● **WHAT THE TASK REQUIRES**:
Print the first line of the records below and every line after it, up to and including the line with "Cd4S3Te; Cm; -1%". Print nothing else.

Stored items:
━━━━━━━━━━━━━━━━

Simulation summary

formula; space group; system; method; remark; result
TiPd7; I4/mmm; -; DFT (PBEsol); -; volume per atom 14.5 Å³/atom
Mo4TaN5; Amm2; -; WC; -; computed energy band gap 0.00 eV
ZnHg3Te4; Pm; under uniaxial strain of -3.6% in the [100] direction; PET-MAD-S 1.6+D3(BJ) (machine-learned potential); -; min. optical phonon freq. at Γ (imag. as negative) 16.31 cm⁻¹
Cd4S3Te; Cm; -1% uniaxial strain along [100]; DFT (r2SCAN); -; min. optical phonon freq. at Γ (imag. as negative) 30.77 cm⁻¹
SrMgZn2Ga2; P-3m1; -; hybrid DFT (HSE06); without LO-TO splitting; top zone-centre optical mode 201 cm⁻¹
LaCa2Ba; P4/mmm; -; DFT (PBEsol); -; volume per atom 43.1 Å³/atom
HfPtAu2; P4/mmm; -; DFT (r2SCAN); -; min. optical phonon freq. at Γ (imag. as negative) 28.00 cm⁻¹
Sn3Tl3Sr2BaH3; R3; -; MACE-MPA-0 (machine-learned potential); -; "Hill shear modulus 16.89 GPa; VRH-averaged elastic modulus E 42.24 GPa; elastic stiffness constant C11 68.46 GPa; elastic stiffness constant C12 29.03 GPa; elastic stiffness constant C13 16.25 GPa; elastic stiffness constant C33 27.30 GPa"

First-principles data

crystal & space group & system & theory & remark & result & measured \\
\hline
CsAuSe & Cmcm & +2.25% biaxial strain in the (001) plane & GGA-PBEsol & without LO-TO splitting & highest phonon wavenumber at q = 0 (without LO–TO splitting) 234 cm⁻¹ & - \\
InB3N4 & Imm2 & at 3 GPa & rev-vdW-DF2 & - & lattice parameter along the a axis 2.684 Å; length of lattice vector b 11.65 Å; unit-cell edge length c 5.127 Å; D_calc 4.210 g/cm³; average nearest-neighbor distance 1.526 Å; mean bond length between the In site and its 3 nearest neighbours 1.887 Å & - \\
Sn5Ge2Si3 & R3m & -1.5% uniaxial strain along [0001] & PET-MAD-S 1.6 (machine-learned potential) & - & E_strained − E_unstrained 1.611 meV atom⁻¹; tension-positive uniaxial stress -1.296 GPa & - \\
PtBi2 & P-3m1 & started as P-3m1 & DFT-LDA & - & electronic density of states near the Fermi level (within about 0.2 eV) 0.596 states/eV per atom; relative total energy (Pa-3 phase taken as zero) 49.69 meV atom⁻¹ & - \\
simple cubic Bi & - & - & PET-OMAD-S (machine-learned potential) & - & bulk modulus B_0 46 GPa & Bi (R-3m): bulk modulus = 31.5 GPa (298 K, isothermal) \\
NbWS4 & P-6m2 & +4.5% biaxial strain in the (0001) plane & PBE+D3(BJ) & - & out-of-plane strain normal to (0001) -1.068 % & - \\
Fe5Pt3 & Im-3m & on the lattice of Fe5Co3 & GGA-PBE & - & electronic density of states near the Fermi level (within about 0.2 eV) 1.270 states/eV per atom; spin polarization near the Fermi level -65.09 %; highest spin moment of any atom 2.635 Bohr magnetons & - \\
SbBN2 & R3m & - & PET-OMAD-S (machine-learned potential) & - & V/N 10.6 Å³ per atom & - \\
Computed values

compound & space group & method & remark & highest zone-center phonon frequency [cm-1] \\
\hline
MnCo2Pt4Ni & P2/m & PET-OMat-S (machine-learned potential) & without LO-TO splitting & 264 \\
Co2Pt5Ni3 & C2/m & EAM (force field) & without LO-TO splitting & 245 \\
Ru2CoPt4Cu & P4/mmm & DFT-PBEsol & without LO-TO splitting & 236 \\
Nb3Hf2Ta3C8 & P2/m & MACE-MPA-0 (machine-learned potential) & without LO-TO splitting & 703 \\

First-principles data

At the B3LYP level, K4Ta2Sb2O11N [Amm2] (close pair) shows a computed ε(lowest unoccupied) − ε(highest occupied) of 1.649 eV, a total magnetic moment per cell of 2 μ_B and a maximum site-projected spin moment of 0.799 μ_B. At the PET-OMat-S (machine-learned potential) level, LuLa [P-6m2] shows a lowest q = 0 optical phonon frequency ν_opt (minus sign if imaginary) of 58.20 cm⁻¹. According to PBEsol+D3(BJ), MgZnF4 [I41md, no. 109] (remark: doubtful: it includes the strain energy of another functional's geometry) has an alloy formation enthalpy from the P42/mnm parent compounds MgF2 and ZnF2 of 1.994 meV per atom. According to GGA-PBE, fct CoPt(110) (film thickness 7.5 Å) has an electronic density of states near the Fermi level (within about 0.2 eV) of 1.444 states/eV per atom and a maximum site-projected spin moment of 2.024 μ_B. At the GGA-PBE level, half-Heusler MnNiAs shows an a-axis lattice constant of 5.642 Å, a density of 6.973 g cm⁻³, an avg. NN distance r_NN of 2.443 Å and a shortest interatomic distance d_min of 2.443 Å. At the SevenNet-0 (machine-learned potential) level, Hf2Zr3VN6 [C2, no. 5] shows a volume per atom of 12 Å³/atom. At the SevenNet-0+D3(BJ) (machine-learned potential) level, a Pb-on-Bi substitution in demicheleite-(Br) (BiSBr) [Pnma, no. 62] (1 out of 8) shows a substitution energy of 0.0 eV. At the HSE level, MoTa3O8 [Cm, no. 8] shows a total magnetic moment per atom of 0.2 μ_B/atom.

DFT results

| formula | symmetry | system | functional | remark | result | experiment |
|---|---|---|---|---|---|---|
| α-HScO2 | - | - | PBE | - | bulk elastic modulus 98 GPa | bulk modulus 101 GPa (powder, in situ X-ray diffraction to 4.12 GPa) |
| MgSnAl4O8 | C2/m, No. 12 | - | PBEsol | - | E_f -2.5 eV per atom | - |
| SnMoS2Se2 | Cm | - | LDA | doubtful: it includes the strain energy of another functional's geometry | E_f -0.4 eV per atom | - |
| LaTeCl | P4/nmm, No. 129 | uniaxial strain ∥ [110]: -1.2% | PET-OMat-S (machine-learned potential) | - | atomic volume 29 Å³/atom | - |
{"compound": "P-31m SrSb2O6(10-12) on P21/c TaON(100)", "method": "r2SCAN+rVV10 with HSE06 band edges", "valence offset (film less substrate) [eV]": -1.62, "conduction offset (film less substrate) [eV]": 0.155}
{"compound": "I4/mmm Ba2ZrO4(001) on Fdd2 Sr3P4(010), fit 2", "method": "r2SCAN+rVV10 with HSE06 band edges", "valence offset (film less substrate) [eV]": -1.86, "conduction offset (film less substrate) [eV]": 1.25}
{"compound": "tetragonal InGaSb2(100) [zincblende (110)]/perovskite YScO3(100)", "method": "r2SCAN+rVV10 with HSE06 band edges", "valence offset (film less substrate) [eV]": 3.38, "conduction offset (film less substrate) [eV]": -2.81}
{"compound": "cubic SrTiO3(100)/cubic CdSe(100)", "method": "r2SCAN+rVV10 with HSE06 band edges", "valence offset (film less substrate) [eV]": -0.696, "conduction offset (film less substrate) [eV]": 1.25}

{"compound": "Ga2Mn2Si", "system": "(0001) thin film, approximately 10 Å thick, indexed in the ordered unit cell, with Pb on the outermost Ga sites", "method": "PBEsol+DMFT", "calculated band gap [eV]": 0.00}
{"compound": "barium zirconium oxide (BaZrO3)", "space_group": "R-3, no. 148", "method": "DFT-r2SCAN", "calculated band gap [eV]": 4.94, "observed": "BaZrO3 (perovskite, Pm-3m): band gap 5.0 eV (powder, optical spectroscopy)"}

DFT results

Cr6CN2 (P-31m), dilute Cu solute by r²SCAN (remark: it replaces Cr) -> dissolution energy at saturation 1.14 eV, relaxation volume ΔV_rel 0.8 Å³ per solute atom
BaMo2(P2O7)2 (C2/c) by r2SCAN+U -> P–O nearest-neighbor distance 1.50 Å, Mo–O nearest-neighbor distance 2.10 Å, Ba–O nearest-neighbor distance 2.80 Å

Computed values

r²SCAN+rVV10 gives the etch step (*O)3SiF + Cl(g) → (*O)2SiClF + *O• (Cl• breaking the Si-O back bond, from the Si side) on α-cristobalite SiO<sub>2</sub>(101) with a surface fluorine density of 4.9 nm⁻² (1.63 nm² cell) (remark: so low a frequency is only rough) a lower limit of the transition-state imaginary vibrational frequency of 188 1/cm.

Simulation summary

| Crystal | Symmetry | Functional | Atomic volume [Å^3/atom] |
|---|---|---|---|
| V₂NbTa₂C₅ | I4/mmm, tetragonal | PET-OMat-S (machine-learned potential) | 10.5 |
Simulation summary

- NO on hydroxylated monoclinic ZrO2(-111) with 4.5 bridging OH per nm², associative (non-dissociative) adsorption at 0.75 nm⁻²: r²SCAN+rVV10 shortest bond from adsorbate N to surface Zr 2.52 Å, largest change in N-O bond length on adsorption -0.002 Å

Computed values

* a-AlO0.75N0.5: r2SCAN+rVV10 (remark: a learned potential made the glass) average Born effective charge of Al 2.66 e, average Born effective charge of N -2.29 e, average Born effective charge of O -2.01 e
* amorphous Sn69In24Al7 oxide: r2SCAN+rVV10 (remark: a learned potential made the glass) average Born effective charge of Al 2.98 e, average Born effective charge of In 3.36 e, average Born effective charge of O -2.07 e, average Born effective charge of Sn 4.07 e
* amorphous 85.7SiO2·14.3B2O3: r2SCAN+rVV10 (remark: a learned potential made the glass; the cells have voids) average Born effective charge of B 2.24 e, average Born effective charge of O -1.59 e, average Born effective charge of Si 3.22 e
* a-Si9Se91: r2SCAN+rVV10 (remark: a learned potential made the glass) average Born effective charge of Se -0.23 e, average Born effective charge of Si 2.33 e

DFT (PBEsol) run on trigonal Rb2AgRhH6 (P-3m1), (0001) plane strained biaxially by -1.5% finished: energy relative to the unstrained cell = 1.054 meV/atom, mean in-plane stress, positive in tension = -0.729 GPa
DFT (PBEsol) run on rhombohedral CdHgZn3S5 (R3m) (remark: doubtful) finished: mean electronic relative permittivity = 6.977, mean lattice thermal conductivity at 300 K = 3.093 W/(m K), lattice thermal conductivity across the c axis at 300 K = 4.101 W/(m K), mean lattice thermal conductivity at 300 K with a single isotope of each element = 3.208 W/(m K), long-wavelength refractive index (mean over directions) = 2.642
DFT (PBEsol) run on cubic ZnTiIrGa (F-43m) (remark: doubtful) finished: mean electronic relative permittivity = 29.64, long-wavelength refractive index (mean over directions) = 5.444
DFT-LDA run on VPtGa (F-43m) finished: Poisson's ratio (Hill average) = 0.353, longitudinal speed of sound in a polycrystal = 4.970 km/s, transverse speed of sound in a polycrystal = 2.368 km/s, elastic Debye temperature = 314.3 K
PBEsol+DMFT run on tetragonal CaRh2GaSi (I4mm) finished: largest lasting moment of a d shell in the paramagnet = 0.011 μB, largest instantaneous moment of a d shell = 1.136 μB, mass enhancement of the quasiparticles = 1.042
SevenNet-0 (machine-learned potential) run on monoclinic YScN2 (C2/m) (remark: without LO-TO splitting) finished: highest zone-center phonon = 636 cm-1
AFQMC run on orthorhombic ordered AlAs0.25P0.75 (Pmm2) finished: cohesive energy = 4.212 eV/atom
HSE06 hybrid DFT run on LaCuIn (P63/mmc) (remark: without LO-TO splitting) finished: highest zone-center phonon = 160 cm-1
DFT results

Compound  Space group  Functional  Remark  Result
HgCaF4  #123  BLYP  doubtful  direction-averaged hole mass mh (harmonic mean) 2.362 m0
Na2HfCl4Br2  I4/m  DFT (r2SCAN)  doubtful  direction-averaged hole mass mh (harmonic mean) 2.250 m0
TiAgCuFr2Se4  #21  r2SCAN+D3(BJ)-ATM  -  direction-averaged hole mass mh (harmonic mean) 0.875 m0
Mg3Sn3Se5Te  #156  DFT-PBEsol  -  direction-averaged hole mass mh (harmonic mean) 1.045 m0
Zn4SeSPo2  I-4  DFT (r2SCAN)  -  direction-averaged hole mass mh (harmonic mean) 0.182 m0
Ga2GeS  #122  DFT (r2SCAN)  -  direction-averaged hole mass mh (harmonic mean) 0.262 m0
AlSc2Rb3Sb3H3  #146  WC  doubtful  direction-averaged hole mass mh (harmonic mean) 2.348 m0
Lu2NSeF  #12  DFT (r2SCAN)  -  direction-averaged hole mass mh (harmonic mean) 0.601 m0; frequency of the highest optical mode at Γ in the computed cell 638.1 cm-1
TiNa2K2Te4  #21  TM  -  direction-averaged hole mass mh (harmonic mean) 0.981 m0
InZn2AgSe4  #121  AM05  -  direction-averaged hole mass mh (harmonic mean) 0.146 m0
ZrAgRb2OF5  #107  optPBE-vdW  -  direction-averaged hole mass mh (harmonic mean) 1.731 m0
CdAu2SiS4  #31  DFT (r2SCAN)  doubtful  direction-averaged hole mass mh (harmonic mean) 0.697 m0
BiZn3I3  #6  DFT-PBEsol  doubtful: the gap is so narrow that the bands may be inverted  direction-averaged hole mass mh (harmonic mean) 0.080 m0
Zn3MgCsP3  #25  DFT (r2SCAN)  -  direction-averaged hole mass mh (harmonic mean) 0.453 m0
LiRbSe  #187  LMBJ  doubtful  direction-averaged hole mass mh (harmonic mean) 1.374 m0
MoBiN3  #26  r2SCAN-L  -  direction-averaged hole mass mh (harmonic mean) 0.524 m0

chalcopyrite CuGaTe2 in I-42d, on the r2SCAN+rVV10 structure by AFQMC, under hydrostatic pressure (remark: in a supercell of 8 atoms, carried to the infinite crystal by the RPA) → bulk modulus K 58 GPa [lab value: bulk modulus 44 GPa (chalcopyrite)]
fluorapatite (Ca5P3O12F) by BLYP → bulk modulus K 75 GPa [lab value: bulk modulus 98 GPa (fluorapatite)]
chalcopyrite GaAgSe2 by rVV10 → bulk modulus K 50 GPa [lab value: bulk modulus 59.8 GPa (chalcopyrite)]
zinc-blende HgTe by rev-vdW-DF2 → bulk modulus K 37 GPa [lab value: bulk modulus 42.3 GPa]
Au in Fm-3m by r²SCAN0 → bulk modulus K 153 GPa [lab value: bulk modulus 166 GPa (fcc)]
Ti3GeC2 in P63/mmc by rev-vdW-DF2 → bulk modulus K 183 GPa [lab value: bulk modulus 197 GPa (powder, diamond-anvil X-ray diffraction)]
hexagonal La2O3 in P-3m1 by MS2 → bulk modulus K 123 GPa [lab value: bulk modulus 113 GPa (A-type hexagonal)]
orthorhombic ZrCaO3 by optB88-vdW → bulk modulus K 157 GPa [lab value: bulk modulus 154 GPa (high-pressure diffraction)]
Pd by BLYP → bulk modulus K 133 GPa [lab value: bulk modulus 176 GPa (cast)]
rhombohedral As by PBE, Reuss's bound, as under hydrostatic pressure → bulk modulus K 26 GPa [lab value: bulk modulus 41.2 GPa (single crystal, single-crystal X-ray diffraction in helium at room temperature)]
Be4B in #129 by r²SCANh → bulk modulus K 141 GPa [lab value: bulk modulus 123 GPa (298 K, adiabatic)]
Co3O4 in #227 by PBE+U → bulk modulus K 201 GPa [lab value: bulk modulus 190.5 GPa (polycrystal, 295 K, resonant ultrasound spectroscopy)]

━━━━━━━━━━━━━━━━

● **TASK OUTPUT**:
Simulation summary

formula; space group; system; method; remark; result
TiPd7; I4/mmm; -; DFT (PBEsol); -; volume per atom 14.5 Å³/atom
Mo4TaN5; Amm2; -; WC; -; computed energy band gap 0.00 eV
ZnHg3Te4; Pm; under uniaxial strain of -3.6% in the [100] direction; PET-MAD-S 1.6+D3(BJ) (machine-learned potential); -; min. optical phonon freq. at Γ (imag. as negative) 16.31 cm⁻¹
Cd4S3Te; Cm; -1% uniaxial strain along [100]; DFT (r2SCAN); -; min. optical phonon freq. at Γ (imag. as negative) 30.77 cm⁻¹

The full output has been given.